What you should do: Report every line of the listing below in which the string "facet" appears.

Provided material:
==================================================

Formula  Space group  Case  Functional  Average electron effective mass [m0]
ZrTi3O8  Cmmm  +4.5% shear strain between [100] and [010]  RPBE  1.04
CaSrTi2O6  Amm2, No. 38  -  r2SCAN+D3(BJ)-ATM  0.67
Si3CO8  C2, No. 5  -  PBE+D3  0.65
MgHgS2  R3m  -  r2SCAN  0.14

Simulation summary

With LDA, we obtain for the (110) facet of HfZrZn intermetallic in I4mm (11.4 Å thick) a density of states within about 0.2 eV of the Fermi level of 1.006 states/eV per atom.
With r2SCAN, we obtain for the (10-10) facet of KAlMo2O8 (potassium aluminum molybdate) in P-3m1 (9.7 Å thick) a computed smallest direct gap of 0.828 eV.
Calculations on ordered Mg0.5Zn0.5O in R-3m (-1.5% biaxial strain in the (0001) plane ({111} of the parent cubic lattice)) with HSE06 yield a computed widest gap near the Fermi level of 4.575 eV and a computed gap between filled and empty levels of 4.575 eV. In the lab, Mg0.5Zn0.5O (alloy) shows a band gap of 4.5 eV (film).
With PBE, we obtain for a (110)-oriented B1 zinc oxide surface (6.1 Å thick) an electron affinity of 5.21 eV. In the lab, ZnO (wurtzite, P63mc) shows an electron affinity of 4.35 eV.
With GFN1-xTB (tight binding), we obtain for vanadium incorporated on the molybdenum sublattice in ordered W0.5Mo0.5S2 in P-6m2 (V doping level: 11.1%) a computed widest gap near the Fermi level of 0.723 eV and a computed gap between filled and empty levels of 0.000 eV. As measured, undoped W0.5Mo0.5S2 (alloy, P63/mmc) has a band gap of 1.4 eV (photoluminescence at ambient conditions).
With PBE, we obtain for a neutral antimony vacancy in marcasite-type ruthenium diantimonide (biaxially strained by -2.4% in the (001) plane, supercell of 24 atoms, antimony-rich) a defect formation energy of 2.90 eV.
With GLLB-SC, we obtain for ordered CaTe0.75Se0.25 in Pm-3m a computed widest gap near the Fermi level of 3.141 eV and a computed gap between filled and empty levels of 3.141 eV.
With HSE06@PBE, we obtain for the (100) facet of calcium lanthanum aluminum oxide (CaLaAlO4) in I4mm (9.3 Å thick) an ionization energy of 5.56 eV.
With PBEsol, we obtain for a slab model of the (100) surface of ZrO2 (zirconia) (roughly 8 Å in thickness, outermost O sites occupied by S) an ionization energy of 6.57 eV.
With LDA, we obtain for Co2Ni2AsP3 in Pmm2 an energy of formation of -0.47 eV/atom.
With LDA, we obtain for a (10-10)-oriented Pb3SeTe2 surface in P-3m1 (7.9 Å thick) a computed band gap of 0.55 eV.
With optB88-vdW, we obtain for phosphorus incorporated on the sulfur sublattice in NbSnS2Se2 in P2/m (1 out of 8) a density of states within about 0.4 eV of the Fermi level of 0.331 states/eV per atom.
With AM05, we obtain for a neutral titanium vacancy in TiHfCN in R3m (supercell size: 28 atoms) a density of states within about 0.4 eV of the Fermi level of 0.206 states/eV per atom.
Calculations on carbon incorporated on the nitrogen sublattice (next to 2 In and 4 Sc) in ordered Sc0.5In0.5N in C2/m (1 out of 16) with r2SCAN+D3(BJ)-ATM (remark: doubtful) yield a net spin moment of the cell of 1 μB.
With PBE, we obtain for a neutral Cu interstitial in Ge in P43212 (24-atom cell, from the pure elements) a defect formation energy of 0.75 eV.
With PBE, we obtain for ordered SrSe0.75S0.25 in Pm-3m a static permittivity of 12.5.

Zr4ZnGeC2 (P-6m2) (-2.4% [11-20] uniaxial strain) was studied in PBE, where its density of states within about 0.2 eV of the Fermi level equals 0.549 states/eV per atom, its energy relative to the unstrained cell equals 5.818 meV/atom and its uniaxial stress, positive in tension equals -4.813 GPa.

At the derived from HSE06, and from a hydrogen-like model (on r²SCAN's band mass), and from the study of a defect (r²SCAN, against HSE06's band edges) level, a Ga substitutional on Si in Be2Al5Si2As9 (C222) shows a formation energy of ionised Ga at the valence-band top of 0.65 eV.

Computed values

Task: estimate the RPBE//r2SCAN+rVV10 result for the reaction BaI* + F* → Ba vacancy + BaFI(g) at a top Ba atom (originally bonded to 7 F) on BaF₂(111) (1.48 nm² cell) (remark: not checked against measurements).
Answer: ΔE_des of the etch product 4.06 eV

Q: What does HSE06-D3(BJ)//r2SCAN+rVV10 give for the reaction Al(NMe2)* + 2 F* → Al vacancy + AlF2(NMe2)(g) at a top Al atom (originally bonded to 2 O and 2 F) on amorphous Al₂O₃ with 7.2 F/nm² (1.11 nm² cell) (remark: not checked against measurements; one patch of a glass that a learned potential made; the surface is metastable, as it has a lower form)?
A: The ΔE_des of the etch product is 3.17 eV.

Computed values

FeWP2 (P-6m2) was studied in MACE-MPA-0 (machine-learned potential), where its formation energy from the elements equals -0.4 eV per atom.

Calculated properties

rutile iridium oxide (uniaxial ε_[001] = +3%, ε_⊥ = 0) was studied in r²SCAN, where its ρ_0λ along c equals 15.45 10⁻¹⁶ Ω m², its strain energy equals 19.32 meV/atom and its uniaxial stress (tension positive) equals 18.96 GPa.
Simulation summary

Task: estimate the the learned potential PET-MAD, at its own relaxed structure and not DFT's result for RbSbSi2Te6 [P1].
Answer: volume in a learned potential, at its own relaxed structure 38.14 Å³ per atom, formation energy in a learned potential, at its own relaxed structures -0.337 eV per atom and energy above rivals in a learned potential, at its own relaxed structures 39 meV per atom

Task: estimate the the learned potential PET-MAD, at its own relaxed structure and not DFT's result for AuThTe [P4/nmm].
Answer: volume in a learned potential, at its own relaxed structure 27.44 Å³ per atom, formation energy in a learned potential, at its own relaxed structures -1.076 eV per atom and energy above rivals in a learned potential, at its own relaxed structures 84 meV per atom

Calculated properties

B20Li3Mo4Nb3 (space group No. 10) | r2SCAN meta-GGA | cell volume per atom: 9.0 Å³/atom
InO3Ti (space group No. 14) | r2SCAN+U | cell volume per atom: 13.8 Å³/atom
Mn5(HAsO4)2(AsO4)2·4H2O (space group No. 15) | r2SCAN+U | cell volume per atom: 10.5 Å³/atom
AgAlO2 (space group No. 191) | r2SCAN meta-GGA | cell volume per atom: 15.6 Å³/atom; vs experiment: AgAlO2 (P63/mmc): volume = 11.09 Å³/atom (diffraction)
Mn5Sn3Zr2 (space group No. 99) | r2SCAN meta-GGA | cell volume per atom: 19.7 Å³/atom
B2CaO6Se (space group No. 145), non-spin-polarized | r2SCAN meta-GGA | cell volume per atom: 11.9 Å³/atom
As2SiTe4 (space group No. 166) | optB86b-vdW | cell volume per atom: 26.8 Å³/atom
GeSTe (space group No. 14) | r2SCAN+rVV10 | cell volume per atom: 31.8 Å³/atom
Be2Mn9Nb6Zr2 (space group No. 187), non-spin-polarized | r2SCAN meta-GGA | cell volume per atom: 13.7 Å³/atom
BaCa2FeLaMnNb2O12 (space group No. 9) | r2SCANh | cell volume per atom: 12.7 Å³/atom
C2Hf3Ir (space group No. 194) | r2SCAN meta-GGA | cell volume per atom: 14.4 Å³/atom
GaLiS2 (space group No. 122) | r2SCANh | cell volume per atom: 20.4 Å³/atom; vs experiment: GaLiS2 (Pna21): volume = 20.01 Å³/atom (diffraction)
MoNiO4 (space group No. 109) | r2SCAN+U | cell volume per atom: 10.8 Å³/atom
F4LiMn (space group No. 14) | r2SCAN+U | cell volume per atom: 10.9 Å³/atom
BaCr2Te4 (space group No. 2) | r2SCAN+rVV10 | cell volume per atom: 32.1 Å³/atom
Zn2AuSbO6 (space group P21/c) | r2SCAN+rVV10 | cell volume per atom: 11.6 Å³/atom
Br2Fe3O14Sb7 (space group No. 146) | r2SCAN+U+rVV10 | cell volume per atom: 18.2 Å³/atom
Fe21Al9O40 (space group C2) | r2SCAN+U | cell volume per atom: 10.3 Å³/atom
AlO2Pt3 (space group No. 164) | r2SCAN meta-GGA | cell volume per atom: 12.1 Å³/atom
Ti5Si2O (space group C2/c) | r2SCAN meta-GGA | cell volume per atom: 14.0 Å³/atom
Sr2SnC3 (space group P-1) | r2SCAN+rVV10 | cell volume per atom: 22.7 Å³/atom
FeO3 (space group C2/m) | r2SCAN+U | cell volume per atom: 10.6 Å³/atom
B6W (space group No. 2) | r2SCAN meta-GGA | cell volume per atom: 8.4 Å³/atom
S5TaTi2 (space group No. 156) | r2SCAN+rVV10 | cell volume per atom: 18.1 Å³/atom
crystal	symmetry	system	method	electron affinity (EA) [eV]
ordered In0.8Ga0.2Sb(11-20)	R3m	9.3 Å thick film	DFT (PBE)	3.86
InAlGaAs3	C2221	(110) surface, 11.0 Å film	DFT (r2SCAN)	4.22
hexagonal Na3Bi(0001)	P63/mmc	14.4 Å thick film	hybrid DFT (HSE06)	2.65
MgTe	F-43m	(110) surface, 11.5 Å film	hybrid DFT (HSE06)	3.13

Computed values

In3Hg2Li3SeS7 in P1 was studied in GGA-PBEsol, where its calculated bandgap energy equals 1.29 eV. the Nb6Ta(100) surface in I4/mmm (8.2 Å film) was studied in HISS, where its calculated bandgap energy equals 0.00 eV. Within r²SCAN, the (001) surface of CoCr2Se4 in C2/m (16.3 Å film) is found to have a calculated bandgap energy of 0.00 eV. Within TASK, TiTaSi3C5 in Cm is found to have a calculated bandgap energy of 0.00 eV. Within HISS, a (11-20) film of SrCuAs (about 8 Å thick (on the ordered crystal's own axes), with Sb for the outermost As) is found to have a calculated bandgap energy of 0.31 eV. Ca6SiGeO2 in Fm-3m was studied in HSE12s, where its calculated bandgap energy equals 0.47 eV. Measurements on Ca6SiGeO2 (alloy, Pnma) find a band gap of 0.84 eV (diffuse reflectance). Within LDA, Sc2Mn2CSi2 in I4/mmm is found to have a calculated bandgap energy of 0.00 eV. Within r2SCAN+SOC, Mg3RhCu2 in P4/mmm is found to have a calculated bandgap energy of 0.00 eV. the InRh3Mg2(110) surface in P4/mmm (4.4 Å film) was studied in r²SCAN, where its calculated bandgap energy equals 0.00 eV. Within HSE06, the Cu2USr2S5(010) surface in C2/m (3.9 Å film) is found to have a calculated bandgap energy of 2.50 eV. the Zn2IrMg(100) surface in I4/mmm (3.8 Å film) was studied in GGA-PBEsol, where its calculated bandgap energy equals 0.00 eV. the Pb2O3(001) surface in Pnma (8.8 Å film) was studied in r2SCAN+rVV10, where its calculated bandgap energy equals 1.07 eV. The (110) surface of HfPdCu in I4mm (9.5 Å film) was studied in HSEsol, where its calculated bandgap energy equals 0.00 eV. the MoTaN(110) surface in P4/nmm (8.7 Å film) was studied in HSE06, where its calculated bandgap energy equals 0.00 eV. Within HSE06, CsCuCdSeS in C2/m is found to have a calculated bandgap energy of 2.90 eV. Within PBEsol+DMFT, the InTi3(111) surface in Pm-3m (4.7 Å film) is found to have a calculated bandgap energy of 0.00 eV. Ni4LaGe2 in I4/mcm was studied in r²SCAN, where its calculated bandgap energy equals 0.00 eV. Within HSE12s, the Pd3Rh(100) surface in I4/mmm (3.9 Å film) is found to have a calculated bandgap energy of 0.00 eV. BaMgS2 in Pnma was studied in HSE06, where its calculated bandgap energy equals 3.38 eV. the RuAs3(001) surface in P-1 (19.3 Å film) was studied in GGA-PBEsol, where its calculated bandgap energy equals 0.00 eV. Within HSE06, CdBaOS in P6_3mc is found to have a calculated bandgap energy of 3.13 eV. Within PBEsol+DMFT, RhPSe in P2_13 is found to have a calculated bandgap energy of 1.49 eV. A sheet of KSnFI2 in P21/m (2 layers) was studied in HSE06+D3, where its calculated bandgap energy equals 3.40 eV. Within HSE06, the In4Cu5Ni3(10-10) surface in P-3m1 (7.4 Å film) is found to have a calculated bandgap energy of 0.00 eV.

Computed values

- HfPd8Zr3 (Immm, orthorhombic): PET-MAD-S 1.6 (machine-learned potential) shear sound speed (polycrystalline) 1.638 km s⁻¹, elastic Debye temperature θ_D 214.7 K
- BrF3PdTl2 (Amm2, orthorhombic): PBEsol shear sound speed (polycrystalline) 1.071 km s⁻¹, elastic Debye temperature θ_D 128.0 K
formula  symmetry  system  method  result
Mo4CP2  Pbam  (110) surface  r²SCAN  surface energy 1.83 J/m2
LuAl3O6  Iba2  -  r²SCAN  net moment 0.00 μB/atom
tetragonal MnCeCl$_{6}$  P4$_{2}$nm  -  r²SCAN+U  density 3.04 g/cm³; energy above competing phases 32 meV/atom
monoclinic V$_{4}$CuO$_{10}$  C2/m  -  r²SCAN  density 3.94 g/cm³; energy above competing phases 7 meV/atom; cohesive energy 5.73 eV/atom; states at Fermi level 0.18 per eV per atom
rhombohedral Sn$_{3}$Co$_{2}$Fe$_{6}$Ti$_{3}$Hf$_{2}$  R$\bar{3}$m  -  r²SCAN  volume 14.6 Å³/atom
triclinic Fe$_{2}$NiSiO$_{6}$  P$\bar{1}$  -  r²SCAN+U  energy of formation -2.01 eV/atom
tetragonal CdNa$_{2}$SiO$_{4}$  I$\bar{4}$2m  -  r²SCAN  net moment 0.00 μB/atom
tetragonal VLaS$_{4}$  P4/nbm  -  r²SCAN+rVV10  theoretical least direct gap 0.67 eV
Computed values

Formula, Space group, Case, Theory, Magnetic moment [μB per atom]
As₂BaCrCu, "I4̄m2, #119", -, WC, 0.60
(100) Au₆NiPd surface, "I4/mmm, #139", 4.0 Å film, HSE06, 0.13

==================================================

Response below:
With LDA, we obtain for the (110) facet of HfZrZn intermetallic in I4mm (11.4 Å thick) a density of states within about 0.2 eV of the Fermi level of 1.006 states/eV per atom.
With r2SCAN, we obtain for the (10-10) facet of KAlMo2O8 (potassium aluminum molybdate) in P-3m1 (9.7 Å thick) a computed smallest direct gap of 0.828 eV.
With HSE06@PBE, we obtain for the (100) facet of calcium lanthanum aluminum oxide (CaLaAlO4) in I4mm (9.3 Å thick) an ionization energy of 5.56 eV.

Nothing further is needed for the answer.